Selecting Only One Record with Most Recent Date Using Table Join

datejoin;teradata

I have a list of 463 CARRIER_CD. I am attempting to retrieve the most current BILL_DT for each of the 463 CARRIER_CD.

I have uploaded the 463 unique CARRIER_CD to a database named edw_sbx_bt the table name is jjenkins_carriers.

The BILL_DT is in a database named edw_ar_fl and table named ARTBASE. I wrote the query below in hopes of returning a single row of data including CARRIER_CD, BILL_DT, and BILL_AMT for the most recent BILL_DT associated with each of the unique CARRIER_CD. However, the query returns 408+ million rows. Any help would be appreciated.
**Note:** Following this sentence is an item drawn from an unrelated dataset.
{"compound": "TaCrLu2O7", "space_group": "#91", "method": "harmonic phonons (r2SCAN+U, with PBEsol+U's Born charges)", "lowest optical phonon frequency at Γ from r2SCAN+U (negative if imaginary) [cm^-1]": -4, "ω_max(Γ) (r2SCAN+U, no LO-TO splitting) [cm^-1]": 863, "wavenumber of the softest cell-doubling mode from r²SCAN+U (negative when imaginary) [cm^-1]": 17, "highest r2SCAN+U phonon frequency [cm^-1]": 871}
{"compound": "Ti3O4", "space_group": "#62", "method": "r2SCAN+U, harmonic", "lowest optical phonon frequency at Γ from r2SCAN+U (negative if imaginary) [cm^-1]": 129, "ω_max(Γ) (r2SCAN+U, no LO-TO splitting) [cm^-1]": 633, "wavenumber of the softest cell-doubling mode from r²SCAN+U (negative when imaginary) [cm^-1]": 78, "frequency of the most unstable phonon mode from r²SCAN+U (negative, or 0 if all modes are stable) [cm^-1]": 0, "highest r2SCAN+U phonon frequency [cm^-1]": 637, "⟨ωph⟩ (r2SCAN+U) [cm^-1]": 392}
{"compound": "VMnF4", "space_group": "#10", "method": "harmonic phonons (r2SCAN+U, with PBEsol+U's Born charges)", "lowest optical phonon frequency at Γ from r2SCAN+U (negative if imaginary) [cm^-1]": 25, "ω_max(Γ) (r2SCAN+U, no LO-TO splitting) [cm^-1]": 522, "wavenumber of the softest cell-doubling mode from r²SCAN+U (negative when imaginary) [cm^-1]": 14, "frequency of the most unstable phonon mode from r²SCAN+U (negative, or 0 if all modes are stable) [cm^-1]": 0, "highest r2SCAN+U phonon frequency [cm^-1]": 524, "⟨ωph⟩ (r2SCAN+U) [cm^-1]": 266}
{"compound": "MnZnO2", "space_group": "#122", "method": "harmonic phonons (r2SCAN+U, with PBEsol+U's Born charges)", "lowest optical phonon frequency at Γ from r2SCAN+U (negative if imaginary) [cm^-1]": 124, "ω_max(Γ) (r2SCAN+U, no LO-TO splitting) [cm^-1]": 530, "wavenumber of the softest cell-doubling mode from r²SCAN+U (negative when imaginary) [cm^-1]": 80, "frequency of the most unstable phonon mode from r²SCAN+U (negative, or 0 if all modes are stable) [cm^-1]": 0, "highest r2SCAN+U phonon frequency [cm^-1]": 546, "⟨ωph⟩ (r2SCAN+U) [cm^-1]": 308}
{"compound": "NaCuO2", "space_group": "Pnma", "method": "r2SCAN+U, harmonic", "lowest optical phonon frequency at Γ from r2SCAN+U (negative if imaginary) [cm^-1]": 32, "ω_max(Γ) (r2SCAN+U, no LO-TO splitting) [cm^-1]": 698, "wavenumber of the softest cell-doubling mode from r²SCAN+U (negative when imaginary) [cm^-1]": 18, "frequency of the most unstable phonon mode from r²SCAN+U (negative, or 0 if all modes are stable) [cm^-1]": 0, "highest r2SCAN+U phonon frequency [cm^-1]": 714, "⟨ωph⟩ (r2SCAN+U) [cm^-1]": 342}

SELECT edw_ar_fl.ARTBASE.CARRIER_CD,
    edw_ar_fl.ARTBASE.BILL_DT,
    edw_ar_fl.ARTBASE.BILL_AMT
FROM   edw_ar_fl.ARTBASE
       JOIN edw_sbx_bt.jjenkins_carriers
         ON edw_ar_fl.ARTBASE.CARRIER_CD = edw_sbx_bt.jjenkins_carriers.CARRIER_CD
AND edw_ar_fl.ARTBASE.BILL_DT = 
     (select max(edw_ar_fl.ARTBASE.BILL_DT)
      where edw_ar_fl.ARTBASE.CARRIER_CD = edw_sbx_bt.jjenkins_carriers.CARRIER_CD)

Best Answer

The simplest way to select the last row (by bill_dt) in each group of rows with the same carrier_cd in Teradata would probably be using QUALIFY:

QUALIFY 1 = ROW_NUMBER() OVER (PARTITION BY carrier_cd ORDER BY bill_dt DESC)

If you're sure there are no ties (i.e. there's only one row with bill_dt = MAX(bill_dt) for each carrier_cd), you could calculate the max date for each carrier you're interested in:

sel carrier_cd, max(bill_dt) as max_bill_dt
from ARTBASE join CARRIERS on ARTBASE.carrier_cd = CARRIERS.carrier_cd
group by 1

...and then join it back to the original table:

sel ARTBASE.carrier_cd, ARTBASE.bill_dt, ARTBASE.bill_amt
from ARTBASE
join ( the above select here ) CARRIERS_STAT
  on ARTBASE.bill_dt = CARRIERS_STAT.max_bill_dt

In general I try to avoid the correlated subqueries, especially in a join condition. I'm not even sure how it works at all in the example you provided.